Right now we’re at the stage where we’re trying to involve more senior managers into this whole decision, up to a director level, so we’re escalating the chain of command, basically. I am of the opinion that we should go up that chain as soon as we can, just because if we’re going to end up needing a decision from someone more senior, it’s great if we can get to that point as fast as possible.
Right now, I think there’s a few outstanding meetings where we’re going to present all of these different options to someone at a director level so that we can get a decision soon. So things have started to pick up pace.
On our end, we’ve started doing POCs of how we can do the various different options. We have a brand new microservice which we’ll be able to connect to both systems. And eventually, we want to have a state where we can easily shift between the two different systems.
Hopefully, by the time we get a decision, we’re going to have all of this up and running so that we can implement a very simple routing logic inside of this. Basically, we’re preempting the work that we’re going to have to do. We’re setting up the groundwork, we’re abstracting all the bits that we don’t know about, implementing the bits that we do know that we’re going to need, and as soon as we get that decision, we’re going to be able to implement the logic that we agree is going to be the best migration strategy.
Giuseppe Silletti: Can you think of a case where you had an idea or opportunity in mind, but you found it difficult to communicate the benefits?
Senior Engineer: Something that I noticed in a previous job - it was kind of a startup/scale-up company, less than 100 people. A company of that size needs to experiment a lot. People from different teams were running their own experiments in terms of presenting different ideas to customers, different pilots, different offers, but all of that was very manual and there was no way of tracking progress within the business of what exactly works and what doesn’t.

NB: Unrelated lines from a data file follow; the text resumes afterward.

B -4.982 17.286 7.172
B 4.982 17.286 7.169
N -4.98 18.729 7.215
N 4.98 18.729 7.212
B 6.242 2.165 7.272
B 16.214 2.165 7.27
B 4.996 4.323 7.272
B 17.46 4.323 7.27
N 0 5.769 7.258
B 9.982 12.959 7.269
B 12.474 12.959 7.27
N -6.232 16.563 7.258
N 6.232 16.563 7.255
B 5.025 0.004 7.395
B 17.431 0.004 7.392
N 4.992 1.444 7.43
N 17.464 1.444 7.428
N 3.747 3.601 7.43
N 18.709 3.601 7.428
B 2.516 4.35 7.395
B 19.94 4.35 7.393
N 9.982 14.402 7.427
N 12.473 14.402 7.428
B 8.719 15.093 7.392
B 13.737 15.093 7.393
B 0 4.356 7.483
B -7.455 17.269 7.483
B 7.455 17.269 7.481
B 3.756 2.168 7.593
B 18.7 2.168 7.591
N -1.268 3.649 7.583
N 1.269 3.649 7.583
B 11.228 15.11 7.591
N -8.702 16.524 7.582
N 8.702 16.524 7.581
N -7.433 18.721 7.583
N 7.433 18.721 7.581
N 2.511 1.45 7.942
N 19.944 1.45 7.94
N 11.228 16.547 7.94
B -1.301 2.287 7.992
B 1.301 2.287 7.993
B -9.898 17.177 7.992
B 9.898 17.177 7.991
B -8.597 19.431 7.993
B 8.597 19.431 7.991
N 0 1.794 8.424
N -9.674 18.55 8.424
N 9.674 18.55 8.423
Sn 0 0 9.07

A slab (B80N81Sn, charge +1, net moment 2 μB), relaxed in HSE06:
162
Lattice="22.4557 0 0 -11.2278 19.4472 0 0 0 16" pbc="T T F"
N -0.001 10.081 6.841
B -1.249 10.803 6.833
B 1.248 10.802 6.831
N -1.249 12.244 6.816
N 1.247 12.244 6.815
B -2.496 12.964 6.834
B -0.002 12.964 6.811
B 2.496 12.966 6.831
N -2.498 14.406 6.841
N -0.001 14.406 6.815
N 2.496 14.406 6.839
B -1.249 15.127 6.831
B 1.249 15.126 6.831
B 9.981 0.002 6.909
B 12.476 0 6.911
N 9.979 1.441 6.932
N 12.477 1.441 6.935
B 11.228 2.161 6.935
N 11.228 3.601 6.946
N -3.744 7.922 6.93
N -1.248 7.92 6.92
N 1.248 7.92 6.917
N 3.744 7.922 6.921
N 6.238 7.922 6.933
N 8.733 7.923 6.947
N 16.218 7.921 6.943
B -4.992 8.643 6.918
B -2.496 8.641 6.898
B -0.002 8.641 6.889
B 2.496 8.643 6.892
B 4.992 8.642 6.909
B 7.485 8.643 6.936
B 14.969 8.642 6.944
N -4.992 10.083 6.892
N -2.496 10.082 6.855
N 2.495 10.082 6.85
N 4.991 10.083 6.884
N 7.487 10.085 6.936
N 14.969 10.084 6.943
B -6.238 10.802 6.919
B -3.745 10.803 6.864
B 3.743 10.803 6.858
B 6.239 10.805 6.912
N -6.239 12.244 6.932
N -3.745 12.244 6.855
N 3.744 12.244 6.851
N 6.239 12.244 6.925
B -4.992 12.965 6.899
B 4.992 12.964 6.894
N -4.993 14.406 6.921
N 4.992 14.406 6.919
B -3.746 15.125 6.89
B 3.743 15.126 6.888
N -3.745 16.568 6.918
N -1.249 16.567 6.85
N 1.248 16.567 6.85
N 3.744 16.567 6.918
B -2.495 17.287 6.892
B -0.001 17.287 6.858
B 2.496 17.288 6.893
N -2.495 18.728 6.922
N 0 18.728 6.884
N 2.495 18.728 6.924
B 7.487 0.001 6.993
B 14.968 0 6.998
N 7.482 1.442 7.019
N 14.974 1.441 7.026
B 8.732 2.161 6.972
B 13.725 2.162 6.978
N 8.732 3.601 6.976
N 13.724 3.601 6.983
B 7.484 4.321 7.007
B 9.981 4.323 6.955
B 12.477 4.321 6.959
B 14.971 4.32 7.017
N 2.499 5.765 7.05
N 4.99 5.759 7.019
N 7.485 5.761 6.977
N 9.98 5.762 6.952
N 12.476 5.762 6.956
N 14.971 5.761 6.986
N 17.466 5.758 7.03
B -1.25 6.483 7.013
B 1.25 6.482 7.009
B 3.744 6.484 6.993
B 6.238 6.482 6.973
B 8.734 6.482 6.955
B 11.227 6.482 6.952
B 13.723 6.483 6.962
B 16.219 6.48 6.983
B 18.71 6.483 7.003
N 11.228 7.923 6.957
N 13.723 7.923 6.953
B 9.981 8.645 6.96
B 12.476 8.643 6.963
N 9.981 10.085 6.985
N 12.475 10.085 6.988
B 8.735 10.805 6.98
B 11.227 10.805 7.019
B 13.721 10.806 6.985
N 8.735 12.247 7.028
N 13.72 12.247 7.032
B 7.484 12.962 6.999
B 14.969 12.961 7.004
B -6.238 15.123 7.014
B 6.237 15.125 7.014
B -4.989 17.288 7.01
B 4.99 17.286 7.013
B 6.236 2.163 7.108
B 16.222 2.16 7.119
N 6.238 3.601 7.079
N 16.219 3.6 7.091
B 4.991 4.319 7.108
B 17.466 4.319 7.12
N -2.499 5.765 7.056
N 0 5.763 7.076
N 11.228 12.245 7.093
B 9.982 12.968 7.121
B 12.474 12.966 7.122
N -7.485 14.401 7.058
N 7.484 14.401 7.056
N -6.237 16.565 7.077
N 6.235 16.565 7.08
N -4.985 18.728 7.05
N 4.986 18.728 7.055
B 5.007 0.001 7.203
B 17.451 0.001 7.212
N 4.99 1.443 7.241
N 3.744 3.6 7.241
B -2.503 4.332 7.209
B 2.504 4.335 7.203
B -8.727 15.113 7.211
B 8.726 15.112 7.214
N 17.466 1.442 7.252
N -1.261 3.627 7.349
N 1.261 3.628 7.345
N 18.712 3.599 7.25
B -0.002 4.334 7.261
N 9.982 14.405 7.253
N 12.473 14.406 7.252
B -7.476 17.278 7.262
B 7.471 17.278 7.273
N -7.455 18.725 7.345
B 3.742 2.16 7.386
B 18.713 2.158 7.398
B 11.226 15.127 7.4
N -8.717 16.542 7.35
N 8.714 16.541 7.363
N 7.454 18.723 7.362
N 2.508 1.448 7.68
N 19.949 1.446 7.701
B -1.267 2.234 7.724
B 1.268 2.234 7.714
N 11.226 16.553 7.701
B -9.927 17.233 7.724
B 9.92 17.234 7.747
B -8.659 19.429 7.714
B 8.657 19.421 7.746
N 0.003 1.686 8.099
N -9.767 18.607 8.099
N 9.759 18.599 8.139
Sn 0.004 0.003 9.189

A slab (B80N81Sn, net moment 1 μB), relaxed in HSE06:
162
Lattice="22.4557 0 0 -11.2278 19.4472 0 0 0 16" pbc="T T F"
B -1.248 10.803 6.847
N -3.744 12.245 6.839
N -1.248 12.244 6.825
N 1.248 12.245 6.842
B -2.496 12.965 6.827
B 0 12.965 6.827
N -2.497 14.406 6.826
N 0 14.406 6.822
B -1.249 15.127 6.824
B 1.248 15.126 6.844
N -1.248 16.567 6.836
B 0 17.288 6.848
B 9.98 0.001 6.879
B 12.476 0.001 6.894
N 9.979 1.442 6.894
N 12.477 1.442 6.908
B 8.73 2.161 6.935
B 11.228 2.161 6.898
N 8.731 3.601 6.934
N 11.228 3.602 6.903
B 9.979 4.321 6.91
B 12.476 4.321 6.923
N 7.484 5.761 6.944
N 9.98 5.762 6.905
N 12.476 5.762 6.918
B 8.732 6.482 6.914
B 11.228 6.483 6.906
B 13.724 6.482 6.928
N -3.744 7.922 6.924
N -1.248 7.921 6.937
N 1.248 7.922 6.944
N 3.743 7.923 6.938
N 6.237 7.922 6.921
N 8.733 7.923 6.906
N 11.228 7.923 6.907
N 13.723 7.923 6.909
N 16.218 7.921 6.913
B -4.991 8.642 6.898
B -2.496 8.642 6.903
B 0 8.642 6.914
B 2.495 8.642 6.918
B 4.99 8.643 6.917
B 7.485 8.643 6.912
B 9.98 8.644 6.914
B 12.475 8.644 6.913
B 14.97 8.643 6.903
N -4.991 10.083 6.867
N -2.496 10.083 6.858
N 0 10.083 6.866
N 2.495 10.083 6.881
N 4.991 10.084 6.899
N 7.486 10.085 6.92
N 9.981 10.085 6.943
N 12.475 10.085 6.936
N 14.969 10.085 6.898
B -6.239 10.804 6.883
B -3.744 10.803 6.851
B 1.247 10.803 6.861
B 3.743 10.804 6.884
B 6.238 10.804 6.915
B 13.721 10.807 6.937
N -6.239 12.244 6.894
N 3.743 12.245 6.88
N 6.238 12.244 6.935
B -4.992 12.965 6.87
B 2.495 12.965 6.86
B 4.991 12.965 6.916
N -4.992 14.406 6.891
N 2.496 14.406 6.863
N 4.991 14.406 6.941
B -3.745 15.127 6.865
B 3.744 15.127 6.91
N -3.745 16.568 6.89
N 1.248 16.567 6.854
N 3.744 16.567 6.934
B -2.496 17.288 6.868
B 2.496 17.288 6.899
N -2.495 18.729 6.892
N 0 18.728 6.863
N 2.495 18.728 6.92
B 7.486 0.001 6.964
B 14.969 0.001 6.998
N 7.481 1.442 6.988
N 14.974 1.442 7.019
B 13.726 2.161 6.958
N 13.724 3.601 6.959
B 7.483 4.321 6.975
B 14.972 4.321 7.001
N 4.989 5.759 7.015
N 14.971 5.761 6.964
N 17.466 5.759 7.023
B -3.744 6.483 7.002
B -1.249 6.483 7.03
B 1.248 6.483 7.032
B 3.744 6.484 7.004
B 6.236 6.48 6.956
B 16.219 6.48 6.964
B 8.734 10.806 6.955
B 11.228 10.806 6.975
N 8.735 12.247 7.012
N 13.72 12.247 6.988
B -7.486 12.963 6.965
B 7.485 12.963 7
N -7.484 14.401 7.024
B -6.239 15.125 6.984
B 6.238 15.125 7.028
N -6.236 16.565 7.049
B -4.99 17.288 6.983
B 4.989 17.287 7.027
N -4.986 18.728 7.024
B 6.234 2.161 7.089
B 16.222 2.161 7.119
N 6.237 3.601 7.061
N 16.218 3.601 7.087
B 4.988 4.318 7.104
B 17.467 4.318 7.121
N -2.499 5.766 7.067
N 0 5.765 7.097
N 2.498 5.766 7.066
N 11.228 12.245 7.059
B 9.982 12.968 7.101
B 12.473 12.968 7.088
N 7.484 14.401 7.062
N 6.235 16.565 7.093
N 4.985 18.728 7.064
B 5.004 0.001 7.187
B 17.451 0.001 7.222
N 4.99 1.442 7.232
N 3.745 3.6 7.247
B -2.503 4.333 7.224
B 2.503 4.333 7.216
N 9.983 14.405 7.243
N 12.474 14.405 7.23
B -8.726 15.113 7.186
B 8.727 15.113 7.212
B -7.474 17.28 7.244
N 17.466 1.443 7.262
N 18.712 3.6 7.263
B 0 4.335 7.282
N -8.715 16.54 7.335
B 7.474 17.28 7.278
N -7.454 18.724 7.336
B 3.741 2.159 7.391
B 18.715 2.159 7.413
N -1.261 3.629 7.37
N 1.262 3.629 7.364
B 11.229 15.128 7.388
N 8.716 16.54 7.359
N 7.454 18.724 7.367
N 2.51 1.446 7.701
N 19.949 1.447 7.719
B 1.267 2.237 7.744
N 11.23 16.551 7.699
B -9.92 17.231 7.728
B 9.924 17.231 7.741
B -8.655 19.423 7.73
B -1.264 2.237 7.752
B 8.658 19.423 7.75
N 0.003 1.695 8.135
N -9.754 18.596 8.12
N 9.761 18.597 8.132
Sn -11.22 19.441 9.178

A slab (B80N81Sn, net moment 1 μB), relaxed in HSE06:
162
Lattice="22.4557 0 0 -11.2278 19.4472 0 0 0 16" pbc="T T F"
B -1.248 10.803 6.847
B 1.248 10.803 6.847
N -1.248 12.244 6.833
N 1.248 12.244 6.833
B -2.496 12.965 6.847
B 0 12.965 6.83
B 2.496 12.965 6.848
N 0 14.406 6.833
B -1.248 15.126 6.848
B 1.248 15.126 6.848
B 9.98 0.001 6.924
B 12.476 0.001 6.925
N 9.979 1.441 6.949
N 12.477 1.441 6.949
N -3.744 7.922 6.933
N -1.248 7.921 6.923
N 1.248 7.921 6.923
N 3.744 7.922 6.933
N 6.238 7.921 6.949
N 16.218 7.921 6.949
B -4.991 8.643 6.924
B -2.496 8.642 6.903
B 0 8.641 6.897
B 2.496 8.642 6.903
B 4.991 8.643 6.924
N -4.991 10.083 6.899
N -2.496 10.082 6.865
N 0 10.082 6.854
N 2.496 10.082 6.865
N 4.991 10.083 6.899
N 7.487 10.084 6.95
N 14.969 10.084 6.949
B -6.239 10.804 6.924
B -3.743 10.803 6.873
B 3.744 10.803 6.873
B 6.239 10.804 6.925
N -6.239 12.244 6.933
N -3.744 12.245 6.865
N 3.744 12.245 6.865
N 6.239 12.244 6.933
B -4.992 12.965 6.903
B 4.992 12.965 6.904
N -4.992 14.406 6.923
N -2.496 14.406 6.854
N 2.497 14.406 6.854
N 4.992 14.406 6.924
B -3.744 15.127 6.897
B 3.744 15.127 6.897
N -3.744 16.567 6.923
N -1.248 16.567 6.865
N 1.248 16.567 6.865
N 3.744 16.567 6.924
B -2.496 17.288 6.903
B 0 17.287 6.873
B 2.496 17.288 6.904
N -2.495 18.728 6.933
N 0 18.728 6.899
N 2.495 18.728 6.933
B 7.487 0.001 7.001
B 14.969 0.001 7.002
N 7.482 1.442 7.031
N 14.974 1.442 7.031
B 8.73 2.161 6.989
B 11.228 2.161 6.953
B 13.725 2.161 6.99
N 8.732 3.601 6.997
N 11.228 3.602 6.966
N 13.724 3.601 6.997
B 7.484 4.321 7.027
B 9.98 4.321 6.977
B 12.476 4.321 6.977
B 14.972 4.321 7.027
N 4.99 5.759 7.031
N 7.485 5.761 6.997
N 9.98 5.762 6.975
N 12.476 5.762 6.975
N 14.971 5.761 6.997
N 17.466 5.759 7.031
B -3.744 6.483 7.002
B -1.248 6.482 7.011
B 1.248 6.482 7.011
B 3.745 6.483 7.001
B 6.237 6.48 6.989
B 8.732 6.482 6.977
B 11.228 6.482 6.973
B 13.723 6.482 6.977
B 16.219 6.48 6.99
N 8.733 7.923 6.966
N 11.228 7.923 6.975
N 13.723 7.923 6.966
B 7.486 8.643 6.953
B 9.98 8.644 6.977
B 12.475 8.644 6.977
B 14.97 8.643 6.952
N 9.981 10.085 6.997
N 12.475 10.085 6.997
B 8.734 10.806 6.99
B 11.228 10.805 7.027
B 13.722 10.806 6.989
N 8.735 12.247 7.031
N 13.72 12.247 7.031
B -7.485 12.963 7.001
B 7.486 12.963 7.002
B -6.238 15.125 7.01
B 6.239 15.125 7.011
B -4.99 17.287 7.01
B 4.99 17.287 7.011
B 6.234 2.161 7.121
B 16.222 2.161 7.122
N 6.237 3.601 7.096
N 16.219 3.601 7.096
B 4.989 4.318 7.121
B 17.467 4.318 7.122
N -2.498 5.765 7.051
N 0 5.763 7.071
N 2.498 5.765 7.051
N 11.228 12.245 7.096
B 9.982 12.968 7.122
B 12.473 12.968 7.121
N -7.484 14.401 7.051
N 7.484 14.401 7.052
N -6.236 16.565 7.071
N 6.237 16.565 7.072
N -4.986 18.728 7.051
N 4.986 18.728 7.052
B 5.004 0.001 7.204
B 17.452 0.001 7.205
N 4.989 1.442 7.249
N 17.467 1.442 7.25
N 3.744 3.599 7.249
N 18.712 3.599 7.249
B -2.503 4.333 7.205
B 2.503 4.333 7.204
N 9.983 14.405 7.249
N 12.473 14.405 7.249
B -8.727 15.113 7.204
B 8.727 15.113 7.205
N -1.261 3.628 7.344
N 1.261 3.628 7.344
B 0 4.333 7.257
N -8.716 16.541 7.344
N 8.716 16.541 7.345
B -7.475 17.28 7.257
B 7.475 17.28 7.258
N -7.455 18.725 7.344
N 7.456 18.725 7.345
B 3.74 2.159 7.396
B 18.715 2.159 7.397
B 11.228 15.128 7.397
N 2.507 1.447 7.699
N 19.949 1.447 7.699
B -1.265 2.238 7.733
B 1.266 2.238 7.732
N 11.228 16.552 7.699
B -9.923 17.232 7.732
B 9.923 17.232 7.733
B -8.657 19.424 7.732
B 8.657 19.424 7.733
N 0 1.698 8.123
N -9.757 18.598 8.122
N 9.757 18.598 8.123
Sn 0 -0.001 9.17

A slab (B80N81Sn, charge -1), relaxed in HSE06:
162
Lattice="22.4557 0 0 -11.2278 19.4472 0 0 0 16" pbc="T T F"
N 0 10.082 6.738
B -1.248 10.802 6.734
B 1.248 10.802 6.732
N -1.248 12.244 6.715
N 1.248 12.244 6.714
B -2.497 12.965 6.734
B 0 12.965 6.712
B 2.497 12.965 6.733
N -2.496 14.406 6.739
N 0 14.406 6.715
N 2.496 14.406 6.738
B -1.249 15.127 6.734
B 1.249 15.127 6.733
B 9.978 0 6.839
B 12.477 0 6.839
N -3.743 7.922 6.84
N -1.247 7.921 6.813
N 1.248 7.921 6.812
N 3.743 7.922 6.837
B -4.989 8.642 6.84
B -2.494 8.64 6.8
B 0 8.639 6.784
B 2.494 8.639 6.798
B 4.989 8.642 6.837
N -4.991 10.083 6.808
N -2.495 10.083 6.757
N 2.495 10.083 6.755
N 4.991 10.083 6.805
B -6.238 10.806 6.84
B -3.743 10.804 6.772
B 3.743 10.804 6.769
B 6.238 10.806 6.837
N -6.239 12.245 6.84
N -3.744 12.245 6.758
N 3.744 12.245 6.755
N 6.239 12.245 6.838
B -4.993 12.967 6.801
B 4.993 12.967 6.798
N -4.992 14.406 6.814
N 4.992 14.407 6.812
B -3.747 15.128 6.785
B 3.747 15.128 6.784
N -3.745 16.567 6.813
N -1.248 16.567 6.757
N 1.248 16.567 6.757
N 3.745 16.567 6.813
B -2.499 17.287 6.8
B 0 17.287 6.771
B 2.499 17.287 6.8
N -2.496 18.727 6.839
N 0 18.727 6.808
N 2.496 18.727 6.84
B 7.48 -0.001 6.911
B 14.975 -0.001 6.912
N 9.979 1.44 6.875
N 12.477 1.44 6.876
B 8.727 2.159 6.918
B 11.228 2.159 6.884
B 13.729 2.159 6.919
N 8.731 3.601 6.933
N 11.228 3.601 6.907
N 13.725 3.6 6.935
B 9.978 4.32 6.919
B 12.477 4.32 6.92
N 2.496 5.763 6.949
N 4.988 5.759 6.949
N 7.484 5.761 6.932
N 9.98 5.762 6.92
N 12.476 5.762 6.921
N 14.972 5.761 6.935
B -3.739 6.479 6.913
B -1.246 6.476 6.902
B 1.246 6.476 6.901
B 3.74 6.478 6.91
B 6.233 6.478 6.917
B 8.73 6.482 6.918
B 11.228 6.482 6.919
B 13.725 6.482 6.92
B 16.223 6.478 6.92
N 6.237 7.922 6.873
N 8.732 7.923 6.905
N 11.228 7.924 6.92
N 13.723 7.923 6.907
N 16.219 7.922 6.876
B 7.484 8.644 6.883
B 9.98 8.646 6.918
B 12.476 8.646 6.919
B 14.972 8.644 6.885
N 7.486 10.085 6.873
N 9.98 10.086 6.933
N 12.475 10.086 6.934
N 14.97 10.085 6.876
B 8.734 10.81 6.917
B 13.722 10.81 6.919
B -7.487 12.969 6.912
B 7.487 12.969 6.91
N 7.485 14.404 6.95
B -6.242 15.13 6.902
B 6.242 15.13 6.901
B -4.996 17.288 6.902
B 4.996 17.288 6.902
N 7.481 1.44 6.95
N 14.975 1.44 6.952
B 6.226 2.157 7.04
B 16.23 2.157 7.042
N 6.236 3.6 7.021
N 16.22 3.6 7.024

The opportunity that I spotted there was to create a tool, an internal tool, so that people from the various business departments can track the success of their pilots. Do they want to increase signups? How is their experiment affecting those signups?
What I created was - because we had a hackathon - I created a platform where they could basically log their experiments as pilots. They could choose one of a few different types of pilots, and then they can track results there, essentially. They could query the database - well, there were a few very simple queries to allow them to track the success of their pilots. They could basically select a cohort of customers who they’re using as part of their testing pool, and they can track metrics related to those customers.
Giuseppe Silletti: Did you have any difficulties in communicating to the product or business stakeholders?
Senior Engineer: It’s certainly difficult sometimes because you do have to convince people to see the value. And I think with a tool like the one that I described, what I was relying on is basically the ability to have a very consistent workflow of doing things.
Because a lot of those pilots, the way it usually worked was people would basically create brittle spreadsheets where they log a bunch of stuff. And it’s really the time-saving aspect and the consistency aspect that you need to communicate.
There’s a lot of different ways to communicate this. And that was sometimes difficult, especially I was much more junior then. And I was basically giving all of the tech-y arguments, and I had to make this shift to thinking of what’s the benefit for them.
Are they going to save time? Is their job going to be made easier? And that’s the thing that I was trying to communicate, essentially. It helped them do their job faster and easier.